Distinguished by its blue conical roof, four ornamented turrets and landmark clock tower, the Abbey of the Dormition in Jerusalem is a German Benedictine church completed in 1910. It was built on land given by the Turkish sultan to the German Kaiser Wilhelm II and commemorates the "falling asleep" (dormitio) of the Virgin Mary.
The land on which the Dormition Church stands was given to Kaiser Wilhelm II by the Turkish sultan on the occasion of the kaiser's visit to Jerusalem in 1898. Kaiser Wilhelm presented it to the German Catholic Society of the Holy Land, and the Church of the Virgin was built on the site from 1901-10 by the architect H. Renard. It was dedicated in 1910 by the German Benedictines.What to See??

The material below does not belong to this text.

21.595], [3.188, -15.554, 25.065], [4.069, -16.127, 18.849], [1.13, -14.768, 23.554], [1.248, -15.653, 20.772], [1.153, -12.227, 24.368], [1.475, -11.655, 18.874], [9.163, -21.487, 23.851], [10.618, -21.313, 21.228], [9.376, -19.088, 25.056], [8.149, -19.748, 18.752], [7.13, -18.11, 24.044], [7.803, -18.84, 21.432], [7.101, -15.49, 24.333], [7.854, -16.624, 19.42], [4.87, -14.475, 23.289], [3.598, -13.892, 20.74], [5.059, -12.266, 24.78], [6.035, -13.322, 18.855], [3.244, -10.967, 23.337], [4.137, -10.916, 20.616], [3.076, -8.858, 24.922], [3.048, -8.592, 18.952], [11.055, -18.052, 23.23], [10.64, -18.363, 20.409], [11.026, -15.63, 24.32], [11.386, -15.533, 19.502], [9.116, -14.38, 22.963], [9.157, -14.117, 20.1], [9.108, -12.408, 24.777], [9.429, -11.279, 19.994], [3.731, -12.388, 18.04], [-0.442, -10.33, 17.76], [-4.419, -7.924, 17.667], [5.436, -9.493, 18.412], [1.001, -7.568, 17.883], [-3.245, -5.271, 17.768], [6.442, -6.78, 18.137], [2.308, -4.733, 17.644], [-1.726, -2.675, 18.006], [8.11, -4.314, 18.075], [4.453, -2.504, 17.901], [-0.065, -0.154, 18.008], [0.882, -12.593, 16.652], [-3.264, -10.659, 17.128], [4.882, -14.796, 16.884], [2.358, -9.985, 16.921], [-1.798, -7.83, 17.093], [6.258, -12.056, 16.742], [3.826, -7.263, 16.928], [-0.45, -5.251, 16.995], [7.714, -9.7, 16.648], [5.434, -4.64, 16.639], [0.935, -2.646, 16.659], [9.209, -7.038, 16.871], [2.755, -13.736, 15.298], [-1.252, -11.423, 15.298], [-5.259, -9.11, 15.298], [4.258, -11.134, 15.298], [0.25, -8.82, 15.298], [-3.757, -6.507, 15.298], [5.76, -8.531, 15.298], [1.753, -6.218, 15.298], [-2.254, -3.904, 15.298], [7.263, -5.928, 15.298], [3.256, -3.615, 15.298], [-0.751, -1.301, 15.298], [6.011, -3.47, 14.374], [2.004, -1.157, 14.374], [10.018, -5.784, 14.374], [1.503, -11.278, 14.374], [-2.504, -8.965, 14.374], [5.51, -13.592, 14.374], [3.005, -8.676, 14.374], [-1.002, -6.362, 14.374], [7.012, -10.989, 14.374], [4.508, -6.073, 14.374], [0.501, -3.76, 14.374], [8.515, -8.386, 14.374], [2.004, -15.038, 12.698], [-2.004, -12.724, 12.698], [-6.011, -10.411, 12.698], [3.506, -12.435, 12.698], [-0.501, -10.122, 12.698], [-4.508, -7.808, 12.698], [5.009, -9.832, 12.698], [1.002, -7.519, 12.698], [-3.005, -5.205, 12.698], [6.512, -7.23, 12.698], [2.504, -4.916, 12.698], [-1.503, -2.603, 12.698], [5.259, -4.772, 11.878], [1.252, -2.458, 11.878], [9.266, -7.085, 11.878], [0.751, -12.58, 11.878], [-3.256, -10.266, 11.878], [4.758, -14.893, 11.878], [2.254, -9.977, 11.878], [-1.753, -7.664, 11.878], [6.261, -12.291, 11.878], [3.757, -7.374, 11.878], [-0.25, -5.061, 11.878], [7.764, -9.688, 11.878], [7.263, -5.928, 10.151], [3.256, -3.615, 10.151], [-0.751, -1.301, 10.151], [2.755, -13.736, 10.151], [-1.252, -11.423, 10.151], [-5.259, -9.11, 10.151], [4.258, -11.134, 10.151], [0.25, -8.82, 10.151], [-3.757, -6.507, 10.151], [5.76, -8.531, 10.151], [1.753, -6.218, 10.151], [-2.254, -3.904, 10.151], [4.508, -6.073, 9.379], [0.501, -3.76, 9.379], [8.515, -8.386, 9.379], [6.011, -3.47, 9.379], [2.004, -1.157, 9.379], [10.018, -5.784, 9.379], [1.503, -11.278, 9.379], [-2.504, -8.965, 9.379], [5.51, -13.592, 9.379], [3.005, -8.676, 9.379], [-1.002, -6.362, 9.379], [7.012, -10.989, 9.379], [6.512, -7.23,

In the courtyard the remains of a mosaic floor from the Byzantine basilica that once stood here are displayed under a glass cover. Unfortunately, the glare off the glass makes the mosaic nearly impossible to see. The abbey's tall tower culminates in a balcony and dome with clock.

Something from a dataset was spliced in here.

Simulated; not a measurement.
{"formula": "Ti3Zn5", "space_group": "Cmmm", "property": "plasma frequency and Fermi velocity", "method": {"name": "r²SCAN", "program": "The DFT code and BoltzTraP2 26.3.1", "known_error": "In our tests on 28 metals, its plasma frequencies missed the measured ones by 13% in the median and were mostly too high, most of all in the magnets Fe and FeSn, at 1.7 and 2.6 times the measured."}, "notes": ["BoltzTraP2 interpolated the bands from 1713 irreducible k-points. The sums over the Fermi surface are at 300 K, without spin–orbit coupling. The plasma frequency is Drude's, unscreened. All electrons are taken to have one mean free path λ, which isn't calculated. Correlations that make electrons heavier are left out.", "These are the figures of the magnetic order that is given, and can change much with that order.", "The remaining notes are on the crystal's structure and ground state.", "r²SCAN can give a metal moments that are too large, or that the real one lacks, and can choose the wrong order."], "structure": {"cell": {"a": 7.886, "b": 7.815, "c": 3.917}, "sites": [["Ti", "2a", 0, 0, 0], ["Ti", "4j", 0, 0.2503, 0.5], ["Zn", "2b", 0.5, 0, 0], ["Zn", "4e", 0.25, 0.25, 0], ["Zn", "4h", 0.2486, 0, 0.5]], "relaxed_in": "r²SCAN", "starting_structure": "a calculated one from the Alexandria database"}, "values": {"plasma_frequency_eV": 2.91, "rms_fermi_velocity_1e5_m_per_s": 2.98, "resistivity_times_mean_free_path_1e-16_ohm_m2": 18.4, "lowest_plasma_frequency_eV": 2.33, "highest_plasma_frequency_eV": 3.73, "resistivity_times_mean_free_path_along_best_axis_1e-16_ohm_m2": 11.5, "resistivity_times_mean_free_path_along_worst_axis_1e-16_ohm_m2": 27.7}, "ground_state": {"method": "r²SCAN", "program": "dft", "energy_above_hull_meV_per_atom": 83, "magnetic_order": "antiferromagnetic"}, "notes_on_the_results": {"notes": ["The plasma frequency is 3.73 eV along c, 2.46 along b and 2.33 along a, with a root mean square of 2.91. On their own k-mesh, these sums have 0.55 states per eV and atom at the Fermi level.", "The resistivity times λ is 11.5 × 10⁻¹⁶ Ω m² along c, 25.0 along b and 27.7 along a, with a harmonic mean of 18.4."]}, "run_times": {"this_property": ["r²SCAN single point with band energies, 8 runs (16 atoms, 448 k-points, spin-polarised): from 35 s (bands at 86 k-points) to 3.0 min (bands at 320 k-points) on 16 vCPUs, summing to 11 min.", "BoltzTraP2, band interpolation and Boltzmann transport, 4 runs (16 atoms, 20 bands): from 4 s (233 irreducible k-points) to 15 s (1,713 irreducible k-points) on 4 vCPUs (Intel Xeon), summing to 29 s.", "Together these used 3.0 vCPU-hours."]}}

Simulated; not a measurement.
{"material": "amorphous In₆₆Sn₁₇Zn₁₇ oxide", "family": "amorphous oxide semiconductors", "design": {"base": "In", "second": "Zn", "second_percent": 17, "third": "Sn", "third_percent": 17, "fourth": null, "fourth_percent": 0}, "nominal_atomic_percent": {"In": 26.4, "O": 60.0, "Sn": 6.8, "Zn": 6.8}, "method": "One cell of this glass, which learned potentials quenched from the melt and DFT then relaxed. One cell's values scatter about the glass's. Springs kept the hot anions from pairing. So fast a quench leaves more disorder than a real glass has, and the composition may really crystallise or unmix. VASP then calculated the cells in r²SCAN+rVV10 at one k-point, without spin. A cell counts as relaxed if no force is over 0.15 eV/Å. A learned potential proposes how the ions follow a strain or a field, and directions in which it slides are pinned. That can leave one cell's modulus a fifth too high. The moduli are Voigt's averages, an upper bound. Neighbours are counted within 1.32 times the cation's usual distance to its three nearest anions, and their means are over the cations. The mean bond length averages each kind of bond's median. The formation energy is from the elements' crystals and molecules, whose runs had their own cutoff and k-meshes, with no correction. The electrons' responses are plain r²SCAN's. The spectrum is of independent electrons on a finer mesh, with the empty bands raised by HSE06's shift. Tauc's line is fitted where α is 30,000 to 200,000 per cm, and no gap is given where it ends well below the cells' lowest transitions. The index is at 633 nm, from ε∞ in a finite field, with that spectrum's dispersion.", "check_against_measurements": {"summary": "Against measurements on dense films and bulk glasses of oxides and oxynitrides, this method's mean error, and its root-mean-square error in a change, were: density 1% low and 5% (45 cases); Young's modulus 18% low and 21% (29 cases); index 1% high and 3% (34 cases); dielectric constant κ 3% low and 37% (76 cases); Tauc gap 13% low and 23% (31 cases, and 1 with no value). Over amorphous materials of all sorts, they were 1% high and 2% for 50 bond lengths, and 1% high and 13% for 53 coordination numbers. No formation energy or thermal conductivity was compared.", "properties": {"density": {"bar": "met", "least_change_taken_as_resolved": "12%"}, "Young's modulus": {"bar": "missed, with an error in a change of 21% (23% among films), against a bar of 11% and 64% for predicting no change", "least_change_taken_as_resolved": "26%"}, "refractive index": {"bar": "missed, with an error in a change of 4.1% among films, against a bar of 3.5% and 19% for predicting no change", "least_change_taken_as_resolved": "7%"}, "dielectric constant κ": {"bar": "missed, with an error in a change of 37% (45% among films), against a bar of 15% and 90% for predicting no change", "least_change_taken_as_resolved": "57%"}, "mean bond length": {"bar": "missed, with an error in a change of 2.7% among films, against a bar of 2% and 22% for predicting no change", "least_change_taken_as_resolved": "4%"}, "mean coordination number": {"bar": "missed, with an error in a change of 13% (15% among films), against a bar of 10% and 69% for predicting no change", "least_change_taken_as_resolved": "17%"}}}, "atoms_in_the_cell": {"In": 26, "O": 58, "Sn": 6, "Zn": 7}, "density_g_per_cm3": 6.911, "youngs_modulus_gpa": 110.36, "mean_coordination": 5.692, "mean_bond_length_angstrom": 2.143, "formation_energy_ev_per_atom": -1.744, "static_dielectric_constant": 18.657, "bulk_modulus_gpa": 118.612, "shear_modulus_gpa": 41.028, "hse06_gap_between_levels_at_gamma_ev": 1.996, "failures": [], "structure_from_the_learned_potential": {"cubic_cell_side_angstrom": 10.724, "positions_angstrom": {"In": [[5.958, 6.073, 3.217], [1.849, 8.219, 4.005], [3.782, 3.131, 1.956], [10.666, 2.527, 1.343], [8.048, 2.135, 9.504], [6.464, 4.248, 0.53], [5.034, 2.048, 9.637], [10.293, 0.218, 9.013], [3.164, 4.652, 9.108], [5.669, 6.701, 8.875], [0.435, 5.912, 6.811], [3.523, 5.588, 6.025], [7.736, 6.129, 5.988], [2.328, 0.743, 9.689], [9.461, 6.242, 3.463], [6.981, 8.04, 0.91], [10.081, 8.972, 6.115], [4.374, 10.184, 1.973], [7.716, 0.476, 6.751], [10.687, 6.034, 0.225], [1.868, 0.836, 3.757], [10.696, 9.286, 1.391], [8.688, 7.955, 9.061], [9.513, 0.867, 3.844], [2.119, 8.021, 9.187], [3.274, 6.509, 1.128]], "O": [[5.408, 9.68, 3.859], [3.27, 2.544, 8.507], [0.008, 7.916, 3.028], [5.654, 2.79, 5.486], [7.553, 6.52, 7.987], [1.778, 6.306, 4.857], [2.647, 3.805, 5.297], [6.579, 3.555, 8.999], [1.533, 7.455, 0.471], [8.654, 10.043, 2.455], [7.675, 7.312, 2.738], [7.205, 8.051, 5.401], [5.077, 8.155, 7.522], [8.33, 4.261, 6.92], [8.851, 2.276, 2.299], [4.363, 3.914, 0.072], [6.61, 2.172, 0.466], [6.201, 10.043, 1.086], [7.685, 5.091, 4.169], [9.046, 9.626, 7.873], [10.154, 6.344, 8.809], [9.207, 1.671, 7.775], [3.816, 1.031, 0.382], [2.512, 9.569, 2.565], [0.325, 0.506, 2.331], [8.835, 0.547, 10.603], [5.055, 6.513, 5.016], [5.752, 4.089, 2.513], [3.889, 1.337, 3.108], [2.278, 6.072, 7.722], [5.006, 7.393, 1.839], [10.653, 5.041, 2.157], [8.725, 10.18, 5.169], [0.595, 1.865, 10.198], [0.536, 3.756, 7.357], [1.464, 4.643, 10.36], [9.337, 7.853, 0.349], [3.782, 6.709, 9.843], [5.797, 10.524, 6.248], [3.35, 9.856, 8.603], [1.285, 0.754, 7.709], [6.606, 1.315, 3.314], [4.819, 5.046, 7.642], [9.718, 6.978, 5.71], [1.033, 8.554, 7.448], [0.908, 9.806, 10.185], [6.426, 0.791, 8.617], [0.337, 1.867, 4.977], [6.701, 8.536, 9.623], [0.98, 9.877, 5.081], [6.938, 6.07, 10.605], [9.259, 3.842, 10.185], [8.315, 2.07, 5.227], [3.277, 8.657, 5.561], [1.674, 2.832, 2.584], [3.169, 0.847, 5.621], [3.066, 5.106, 2.617], [10.436, 4.598, 4.865]], "Sn": [[2.327, 10.016, 6.729], [5.13, 0.989, 4.725], [9.804, 3.035, 6.133], [5.283, 8.53, 5.592], [1.441, 4.516, 3.767], [7.556, 0.759, 1.555]], "Zn": [[6.142, 3.638, 7.104], [7.565, 9.111, 3.789], [0.314, 3.533, 9.244], [5.498, 9.769, 8.551], [8.488, 4.987, 8.794], [7.087, 3.155, 3.973], [2.248, 2.432, 6.688]]}}, "structure_relaxed_by_dft": {"cubic_cell_side_angstrom": 10.689, "positions_angstrom": {"In": [[5.92, 6.052, 3.188], [1.839, 8.176, 3.982], [3.781, 3.121, 1.951], [10.638, 2.615, 1.331], [8.035, 2.133, 9.476], [6.468, 4.23, 0.535], [5.018, 2.045, 9.611], [10.259, 0.212, 8.973], [3.147, 4.642, 9.116], [5.639, 6.684, 8.879], [0.433, 5.918, 6.801], [3.524, 5.587, 6.041], [7.658, 6.107, 5.965], [2.317, 0.742, 9.66], [9.422, 6.194, 3.455], [7.001, 8.041, 0.911], [10.022, 8.934, 6.057], [4.367, 10.104, 1.96], [7.692, 0.489, 6.72], [10.612, 5.991, 0.214], [1.87, 0.834, 3.727], [10.672, 9.25, 1.379], [8.652, 7.939, 9.004], [9.503, 0.871, 3.814], [2.105, 7.985, 9.146], [3.23, 6.578, 1.176]], "O": [[5.4, 9.638, 3.853], [3.248, 2.532, 8.489], [10.689, 7.859, 3.013], [5.646, 2.762, 5.477], [7.507, 6.49, 7.971], [1.78, 6.284, 4.87], [2.676, 3.793, 5.288], [6.601, 3.587, 8.983], [1.475, 7.428, 0.464], [8.646, 9.987, 2.42], [7.646, 7.284, 2.746], [7.205, 8.058, 5.432], [5.011, 8.098, 7.504], [8.301, 4.249, 6.88], [8.827, 2.278, 2.284], [4.366, 3.878, 0.067], [6.592, 2.16, 0.464], [6.191, 10.011, 1.08], [7.653, 5.063, 4.146], [9.006, 9.608, 7.82], [10.113, 6.32, 8.769], [9.192, 1.688, 7.749], [3.813, 1.001, 0.379], [2.495, 9.479, 2.507], [0.34, 0.517, 2.297], [8.801, 0.523, 10.554], [5.094, 6.468, 5.032], [5.721, 4.067, 2.507], [3.887, 1.309, 3.083], [2.269, 6.075, 7.735], [4.967, 7.446, 1.877], [10.597, 4.975, 2.13], [8.692, 10.17, 5.132], [0.582, 1.856, 10.171], [0.546, 3.768, 7.321], [1.446, 4.596, 10.356], [9.286, 7.832, 0.337], [3.762, 6.697, 9.858], [5.77, 10.481, 6.251], [3.331, 9.821, 8.567], [1.269, 0.749, 7.668], [6.599, 1.299, 3.309], [4.801, 5.015, 7.647], [9.663, 6.935, 5.687], [1.006, 8.508, 7.398], [0.906, 9.762, 10.136], [6.413, 0.819, 8.571], [0.362, 1.867, 4.965], [6.675, 8.533, 9.58], [0.968, 9.844, 5.037], [6.88, 6.08, 10.627], [9.24, 3.86, 10.194], [8.297, 2.063, 5.204], [3.268, 8.623, 5.518], [1.695, 2.827, 2.582], [3.166, 0.832, 5.597], [3.065, 5.117, 2.615], [10.404, 4.575, 4.822]], "Sn": [[2.31, 9.975, 6.692], [5.117, 0.972, 4.707], [9.782, 3.034, 6.1], [5.272, 8.501, 5.59], [1.463, 4.496, 3.774], [7.543, 0.752, 1.547]], "Zn": [[6.131, 3.621, 7.085], [7.551, 9.081, 3.78], [0.322, 3.506, 9.19], [5.465, 9.746, 8.514], [8.457, 4.957, 8.747], [7.076, 3.145, 3.95], [2.244, 2.415, 6.664]]}}, "run_times": ["melt and quench on the learned potential PET-MAD-S 1.6 (with VASP's single points, to correct its pressure), 6 runs (97 to 100 atoms): 3,365 to 5,540 s each on 16 vCPUs (AMD EPYC).", "r²SCAN+rVV10 relaxation in VASP, 6 runs (97 to 100 atoms): 786 to 24,930 s each on 16 vCPUs (AMD EPYC, Intel Xeon).", "r²SCAN response to a field in VASP, 4 runs (97 to 100 atoms): 4,188 to 4,542 s each on 16 vCPUs (AMD EPYC).", "r²SCAN+rVV10 force constants in VASP, 4 runs (97 to 100 atoms): 2,177 to 2,695 s each on 16 vCPUs (AMD EPYC).", "r²SCAN+rVV10 elastic constants in VASP, 6 runs (97 to 100 atoms): 2,949 to 5,366 s each on 16 vCPUs (AMD EPYC).", "HSE06 levels in VASP, 4 runs (97 to 100 atoms): 294 to 684 s each on 16 vCPUs (AMD EPYC).", "r²SCAN optical spectrum in VASP, 4 runs (97 to 100 atoms): 2,697 to 3,093 s each on 16 vCPUs (AMD EPYC)."]}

The echoing main church is round and uncluttered, conveying a strong sense of lightness and space. It is far from plain, however: the floor, walls and dome are all decorated with mosaics, mainly depicting the prophets and apostles. The apse features a lovely golden Byzantine-style mosaic of the Madonna and Child (from 1939) above the main altar. The six round chapels are decorated in gold.
The lower-level crypt is the traditional site of Mary's home and death. A circular pillared hall with ambulatories, it centers on the Chapel of the Dormition with a carved-stone figure of Mary in repose (dormitio). Above, a mosaic in the dome depicts Christ receiving her soul. Among the adjacent little chapels is one donated by the Ivory Coast, with wooden figures and motifs inlaid with ivory.
Facilities on the premises include a bookstore with maps and religious literature and a cafeteria serving light refreshments.